But what about the claim that the *nominal intent* of an interlocutor is bullshit? For example, is the mathematician *really* interested in discovering truth – or are they more interested in bolstering their reputation, producing another paper, finding an algebraic conduit for domestic frustrations, etc. Humans are complex and multifaceted – can we say anything with confidence? As demonstrated by the institution of judicial due process, our insights into intentions are often unreliable - and though we may feel cynical about intentions, failures to reach common ground always captivate us more than successes (and the presumption of ill-intent is often all-too-convenient).

But it's actually largely irrelevant what an interlocutor's intentions are. For example, lawyers are not especially known for honesty, transparency, and truth seeking, but pit two brilliant lawyers against each other and we will generally arrive at a reliable verdict – because of the mediation of the judge and jury. This true wherever disputes are mediated by third parties – sciences, politics, family gatherings, and so on. Although it's desirable (and efficient) for interlocutors to moderate themselves, it's not necessary for the argument to be extremely valuable. In fact, it's generally the responsibility of a third party to be perspicacious to bullshittery, to prevent violence, and – perhaps most importantly – to celebrate combatants for their valiant effort (regardless of actual intent, or even performance). Some people have internalised this "third party perspective" to the extent that they are pleasant, courteous interlocutors yet uncompromisingly fierce in their argumentation. These are amongst the most valuable kinds of people a society can produce – they will switch from raging intensity to placid laughter with the glimmer of an eye (although that doesn't mean they have won the argument!).

What is important about the "third party perspective" is that it harnesses the intentions of the interlocutors to produce something of value to the society (even if that value is a demonstration of how *not* to argue). The third party protects the interlocutors from excessive risk – both physically (by preventing violence) and reputationally (by celebrating their valiance regardless of outcome). These practices constitute a fruitful tradition of arguing – something Karl Popper calls a "tradition of criticism" (which he believes characterises the Enlightenment). This tradition provides an enormous vehicle for the sharpening of arguments – a vehicle which slowly but surely sifts the wheat from the chaff. We have a responsibility to protect and further it. Furthermore, to the extent that we ourselves have internalised this tradition of criticism, we become our own third parties – either in the moment or upon later reflection.

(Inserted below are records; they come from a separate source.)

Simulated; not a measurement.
{"film": "RuAl", "face": "RuAl(100)", "precursor": "Ru(EtCp)2", "co_reactants": ["AlH(CH3)2"], "abbreviations": {"EtCpH": "1-ethylcyclopentadiene, C7H10", "EtCp": "ethylcyclopentadienyl, C7H9"}, "about": "A calculated cycle of thermal atomic layer deposition (ALD), in growth on one face of the film itself, so it says nothing of nucleation on another material. Its values are calculated, and use a measurement only where they say so. The precursor and the process may never have been tried, and volatility wasn't calculated. * marks an adsorbed species, (g) a gas and (s) a solid. Formulas show which atoms are joined, and no multiple bonds.", "caveat": "In rev-vdW-DF2's tests of this slab with Cl, CO and an adatom, a finer k-mesh than the energies' moved an energy of adsorption by up to 0.02 eV (0.9%), a wider cell (where the site was the same) by 0.02 eV (0.9%), and more held layers by 0.02 eV (1.2%), where the percentages are of those energies' mean size.", "series": ["Thermal ALD on RuAl(100) with AlH(CH3)2, in which the metal's precursor changes", "Thermal ALD on RuAl(100) from Ru(EtCp)2, in which the co-reactant changes", "Thermal ALD from Ru(EtCp)2 and AlH(CH3)2, in which the film or its face changes"], "conditions": "Ru(EtCp)2 at 10 Pa for 2 s, then AlH(CH3)2 at 100 Pa for 10 s, each followed by 5 s in vacuum. Single AlH(CH3)2 units are in equilibrium with larger molecules, which are taken to land as such units with no barrier.", "method": {"slab": "The slab was cut from the crystal at rev-vdW-DF2's lattice (a = 2.993 Å), and is 8.8 Å thick, with its lowest 57% of atoms held and Al outermost. In rev-vdW-DF2 it had the lowest surface energy of 8 endings of 5 low-index faces that aren't polar, each in its smallest cell, at chemical potentials midway between those of the film's equilibria with its two neighbouring solids.", "dft": "Plane-wave PAW DFT in our DFT code. Each adsorbed fragment and each step was calculated alone on a slab about 11 to 14 Å wide. Learned potentials proposed poses and paths, and rev-vdW-DF2 gave the structures and the adsorbates' harmonic vibrations. r²SCAN+rVV10, optB88-vdW and RPBE are single points on those. optB88-vdW is close kin to rev-vdW-DF2, so their agreement shows little. RPBE has no dispersion, and can leave a molecule unbound on those structures, which acts as a false barrier to its landing, so its kinetics means little for bulky precursors.", "network": "The steps were listed by rule: the loss of each ligand, the scissions of small fragments, chosen transfers of H and of ligands, and the ways to volatile products. A step outside that list may be faster. A metal complex or silane that any of our cycles doses is taken only in the pose in which it lands, even where a step makes it on the face. Some have a form that is lower by 0.2 to about 2 eV, so such a step can be far too slow. A larger ligand breaks down only by the one or two routes that a rough search with the learned potential PET-MAD found easiest, and takes H in one order. That choice matters: for one Ru precursor, adding other cycles' carbon fragments cut the growth 7 to 600 times, and the precursor's own deposition thousands of times. The co-reactant by itself runs on all this cycle's steps, which depend on the precursor's ligands, so its own deposit, and whether growth counts as self-limited, can differ greatly between cycles on one face.", "rates": "Harmonic transition-state theory, on the adsorbates' own modes less a saddle's lowest, with those under 50 cm⁻¹ raised to that, and ideal gases with their full entropy. There's no tunnelling, and equivalent paths count once. Diffusion and a molecule's landing in its adsorbed state are assumed to have no barrier. An atom joins or leaves a solid, with no barrier, as a bare adatom. On a flat face a lone one usually lies well above the solid, so the last ligand may leave more easily at a real step or island. A metal atom can also do so with one of the face's O, as at a kink, and in a further run with one halogen. Either can give etching, which may or may not be real. Where DFT's layers of a compound film's own elements, or of Al or Zn, gather into islands, atoms also pass straight between those and the solids, which can speed etching as well as growth, though a step's values are a lone adatom's. Other atoms first have to leave theirs.", "simulation": "Our own mean-field rate equations, with 15 sites a nm² and nothing fitted to measurements, ran from the clean face until the cycles repeated, or for 20 to 100 cycles. A longer run, or shorter time steps, can change an outcome, even one that isn't marked as still changing. By-products never return, one with a metal, Si or B but no C or H leaves no faster than its vapour pressure in that functional allows (where it isn't also a reactant, and the calculated solids and 100 Pa of O2 can make it up; RPBE's is often many powers of ten above the others', and can give false etching), and the face keeps its structure. In a cycle, residues stay on top and block the face, and a solid that their chemical potentials favour is only noted. The precursor was also run by itself, on the steps that all its cycles on this face share, and once more with its metal's carbides, nitrides, oxides and phosphides free to grow and one atomic layer of the 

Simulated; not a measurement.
{"formula": "ScRu6Ga5", "space_group": "Cmmm", "property": "Bader charges", "method": {"name": "r²SCAN, with Bader's analysis of the density", "program": "our DFT code", "known_error": "In our tests on over 100 crystals, our DFT code's and VASP's mean charges of an element differed by 0.01 e in the median, and by about 0.3 e at most, in perchlorates, where our DFT code's match a calculation with all the electrons."}, "notes": ["Sites are numbered by element in the order of the structure's list, and are given only where an element's atoms differ by 0.05 e or more.", "A Bader charge is not an oxidation state: in a salt it's usually smaller, and in an alloy it also counts how the atoms share the space.", "Our own script averages the atoms' charges, and gives any maximum of the density on a bond between two like atoms of a non-metal or metalloid to those atoms.", "Electrons between the atoms, as in an electride, count as an atom's unless the density has a maximum there."], "caution": "The crystal's structure or ground state is in some doubt; see the notes after the results.", "values": {"mean_charges_e": {"Sc": 1.52, "Ru": -0.62, "Ga": 0.44}, "charges_of_unlike_sites_e": {"Ru1": -0.72, "Ru2": -0.57, "Ga1": 0.44, "Ga2": 0.36, "Ga3": 0.52}, "mean_basin_volumes_Å3": {"Sc": 9.1, "Ru": 16.8, "Ga": 11.4}}, "structure": {"cell": {"a": 4.296, "b": 12.847, "c": 6.06}, "sites": [["Sc", "2a", 0, 0, 0], ["Ru", "4l", 0, 0.5, 0.2662], ["Ru", "8n", 0, 0.1739, 0.2528], ["Ga", "2d", 0, 0, 0.5], ["Ga", "4i", 0, 0.3402, 0], ["Ga", "4j", 0, 0.3345, 0.5]], "relaxed_in": "r²SCAN", "starting_structure": "a calculated one from the Alexandria database"}, "ground_state": {"method": "r²SCAN", "program": "our DFT code", "energy_above_hull_meV_per_atom": 8, "magnetic_order": "ferromagnetic", "kind_of_order_is_decided_in_this_method": false}, "notes_on_the_results": {"notes": ["The remaining notes are on the crystal's structure and ground state.", "The crystal lies 8 meV per atom above another structure of this formula, one built by analogy with a form of VRu₆Ga₅, in space group Immm.", "The magnetic order is undecided, since the lowest states are too close to rank with confidence. DFT often gives a metal weak moments that the real one lacks, so this one's may not be real."]}, "run_times": {"this_property": ["Our DFT code, r²SCAN single point with Bader charges (12 atoms, 540 k-points, spin-polarised): 40 s on 16 vCPUs (AMD EPYC)."]}}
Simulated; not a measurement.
{"formula": "Li4CrNbO6", "space_group": "C2", "property": "orbital make-up of the electronic states", "method": {"name": "r²SCAN+U (U = 1 eV on Cr), with Löwdin's projections of the states", "program": "our DFT code", "known_error": "In our tests on eleven compounds of Cr to Ni, VASP's U, which acts on other orbitals than our DFT code's, gave the d states 1 to 9 points more of the valence edge, in one made the lowest empty state another band's, and moved the d states' centre up by up to 0.4 eV and the anion's p down by up to 0.6 in the five where those were compared, while another choice of orbitals often changes a share by 10 to 60% of itself."}, "notes": ["Our DFT code projects the states on free atoms' orbitals, made orthogonal by Löwdin's method, and our own script averages over energy, so counts and shares are approximate.", "A shell's centre is the mean energy of the middle 80% of its filled states, over all its element's atoms, and its marks are the means around their 10% and 90% points. Its count includes its share of the bonds, so a formally empty shell has one too.", "What a shell has below the lowest energy that is counted, as in the 2s bands of N, O and F, is left out, so its count can be short.", "Energies are from the valence-band top, and states are counted down to −12 eV. A shell may have gaps between its marks, so its centre is a mean and needn't be a level. Weight in a distant band can pull a mark far out, and the centre too.", "The U lowers the filled states of the shell that it acts on and raises the empty ones, so these figures depend on its size.", "The shares of the highest filled and the lowest empty state are means over any states that are degenerate with them. Those within 0.3 eV can differ, since a flatter band nearby can outweigh that state.", "The rest of the states lies in shells that aren't named, such as most elements' outer s, or in no orbital, as between the atoms. Most metals' empty p shells aren't projected on, so their neighbours' counts and shares take in part of that weight.", "The remaining notes are on the crystal's structure and ground state.", "In our tests on oxides, the gap in r²SCAN with a U missed measured ones by 0.5 eV on average, and was about as often too wide as too narrow.", "r²SCAN+U can choose the wrong magnetic order, or give one to a crystal that really has none."], "caution": "The crystal's structure or ground state is in some doubt; see the notes after the results.", "structure": {"cell": {"a": 5.104, "b": 8.836, "c": 5.105, "beta": 109.46}, "sites": [["Li", "2a", 0, 0, 0], ["Li", "2a", 0, 0.3176, 0], ["Li", "2a", 0, 0.674, 0], ["Li", "2b", 0, 0.1611, 0.5], ["Cr", "2b", 0, 0.829, 0.5], ["Nb", "2b", 0, 0.4949, 0.5], ["O", "4c", 0.2253, 0.6615, 0.7342], ["O", "4c", 0.2467, 0.486, 0.2705], ["O", "4c", 0.2476, 0.8383, 0.2689]], "relaxed_in": "r²SCAN+U (U = 1 eV on Cr)", "starting_structure": "a calculated one from the Open Quantum Materials Database"}, "values": {"filled_shells": {"Cr 3d": {"electrons_per_atom": 4.1, "centre_eV": -2.06, "lower_mark_eV": -4.9, "upper_mark_eV": 0.0}, "Nb 4d": {"electrons_per_atom": 2.6, "centre_eV": -4.67, "lower_mark_eV": -5.5, "upper_mark_eV": -2.9}, "O 2p": {"electrons_per_atom": 5.1, "centre_eV": -3.07, "lower_mark_eV": -5.1, "upper_mark_eV": -1.5}}, "shares_within_0.3_eV_of_the_valence_band_top_percent": {"Cr 3d": 61, "O 2p": 34, "Nb 4d": 1, "the rest": 4}, "shares_within_0.3_eV_of_the_conduction_band_bottom_percent": {"Nb 4d": 59, "O 2p": 21, "Cr 3d": 14, "the rest": 5}, "shares_of_the_highest_filled_state_percent": {"Cr 3d": 56, "O 2p": 40, "Nb 4d": 1, "the rest": 3}, "shares_of_the_lowest_empty_state_percent": {"Nb 4d": 59, "O 2p": 20, "Cr 3d": 15, "the rest": 7}}, "ground_state": {"method": "r²SCAN+U", "program": "our DFT code", "energy_above_hull_meV_per_atom": 19, "magnetic_order": "antiferromagnetic", "kind_of_order_is_decided_in_this_method": false}, "notes_on_the_results": {"notes": ["The remaining notes are on the crystal's structure and ground state.", "The magnetic order is undecided, since the lowest states are too close to rank with confidence.", "The gap depends on the order: in r²SCAN+U and on the same k-points, another state, with a net moment of 3.0 μB per formula unit, has a gap that is 0.21 eV narrower."]}, "run_times": {"this_property": ["Our DFT code, r²SCAN+U single point with density of states (24 atoms, 108 k-points, 1,014-point k-mesh for the density of states, spin-polarised): 96 s on 16 vCPUs (Intel Xeon)."]}}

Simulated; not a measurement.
{"formula": "Sr2MgPt3Si4", "space_group": "P-4m2", "property": "orbital make-up of the electronic states", "method": {"name": "r²SCAN, with Löwdin's projections of the states", "program": "our DFT code", "known_error": "In our tests on 61 crystals, our DFT code and VASP agreed within 0.05 eV on a centre and 1 point on a share nine times in ten, but another choice of orbitals often changes a share by 10 to 60% of itself, and typically moves a centre by 0.1 eV, or by 0.3 for an early metal's d and 0.7 for a metal's p."}, "notes": ["Our DFT code projects the states on free atoms' orbitals, made orthogonal by Löwdin's method, and our own script averages over energy, so counts and shares are approximate.", "A shell's centre is the mean energy of the middle 80% of its filled states, over all its element's atoms, and its marks are the means around their 10% and 90% points. Its count includes its share of the bonds, so a formally empty shell has one too.", "Energies are from the Fermi level, and states are counted down to −12 eV, or −17 for Si 3p. A shell may have gaps between its marks, so its centre is a mean and needn't be a level. Weight in a distant band can pull a mark far out, and the centre too.", "Densities of states are of both spins, and are converged to about 5%, except beside narrow peaks and in dips. Those at the Fermi level are averaged over about 0.1 eV, so beside a steep edge they take in its tail.", "The rest of the states lies in shells that aren't named, such as most elements' outer s, or in no orbital, as between the atoms. Most metals' empty p shells aren't projected on, so their neighbours' counts and shares take in part of that weight.", "The empty d shell of Sr is projected on for the shares, and not for the counts.", "The d shell of Sr is wide enough to take in part of the neighbours' states, so its weight at the Fermi level can be too high.", "These states are calculated without spin–orbit coupling, which would split Pt 5d."], "values": {"filled_shells": {"Pt 5d": {"electrons_per_atom": 9.1, "centre_eV": -4.0, "lower_mark_eV": -6.0, "upper_mark_eV": -1.9}, "Si 3p": {"electrons_per_atom": 3.2, "centre_eV": -3.16, "lower_mark_eV": -6.4, "upper_mark_eV": -0.5}}, "states_at_the_fermi_level_per_eV_per_atom": 0.38, "mean_states_per_eV_per_atom_in_ranges_from_the_fermi_level": {"−1.5 to 0 eV": 0.51, "−0.3 to 0 eV": 0.43, "0 to 0.3 eV": 0.38, "0 to 1.5 eV": 0.3}, "shares_at_the_fermi_level_percent": {"Si 3p": 47, "Pt 5d": 21, "Sr 4d": 19, "the rest": 13}, "states_at_the_fermi_level_per_eV_per_atom_of_its_element": {"Sr 4d": 0.37, "Pt 5d": 0.26, "Si 3p": 0.45}}, "structure": {"cell": {"a": 4.294, "c": 10.272}, "sites": [["Sr", "2g", 0, 0.5, 0.2561], ["Mg", "1a", 0, 0, 0], ["Pt", "1b", 0.5, 0.5, 0], ["Pt", "2g", 0, 0.5, 0.6152], ["Si", "1c", 0.5, 0.5, 0.5], ["Si", "1d", 0, 0, 0.5], ["Si", "2g", 0, 0.5, 0.8556]], "relaxed_in": "r²SCAN", "starting_structure": "a calculated one from the Alexandria database"}, "ground_state": {"method": "r²SCAN", "program": "our DFT code", "energy_above_hull_meV_per_atom": 61, "magnetic_order": "none"}, "notes_on_the_results": {"notes": ["Within 1.5 eV of the Fermi level the density of states, per eV and atom and averaged over about 0.1 eV, is highest (0.65) at −0.60 eV. It stays above half of that from −2.28 to +0.42 eV, which reaches beyond those 1.5 eV. Within 1.5 eV of the Fermi level it is lowest (0.24) at +1.35 eV."]}, "run_times": {"this_property": ["Our DFT code, r²SCAN single point with density of states, 2 runs (10 atoms, 256 k-points, 1,575-point k-mesh for the density of states): 23 to 24 s each on 16 vCPUs (AMD EPYC).", "Of these, the runs added for the analysis of the shells (methods run: r²SCAN) used 6.1 vCPU-minutes.", "Of these, the runs added for the analysis of the Fermi level (methods run: r²SCAN) used 6.4 vCPU-minutes.", "A calculation may also rest on runs that weren't added for it."]}}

Therefore while the intentions of interlocutors are often grey, this does *not* mean that arguing is bullshit – so long as *someone else* is watching from the "third party" perspective (perhaps Future You, Future Them, Present You, Present Them, your cat, God, the jury, your parents, everyone at the dinner table, the Target Audience, etc, etc). The only argument guaranteed to end in bullshit is the argument in a perfect vacuum – and, as social creatures, it's rather difficult to live in a perfect vacuum. I think deep down most people intrinsically know this...

So perhaps in the moment an argument is bullshit - but so long as we (individually and collectively) use our capacity to reflect upon our arguments, they needn’t remain so. To the extent we are cognisant of this, our arguments will probably be less likely to be bullshit - even in the moment.

What do you think? Complete bullshit?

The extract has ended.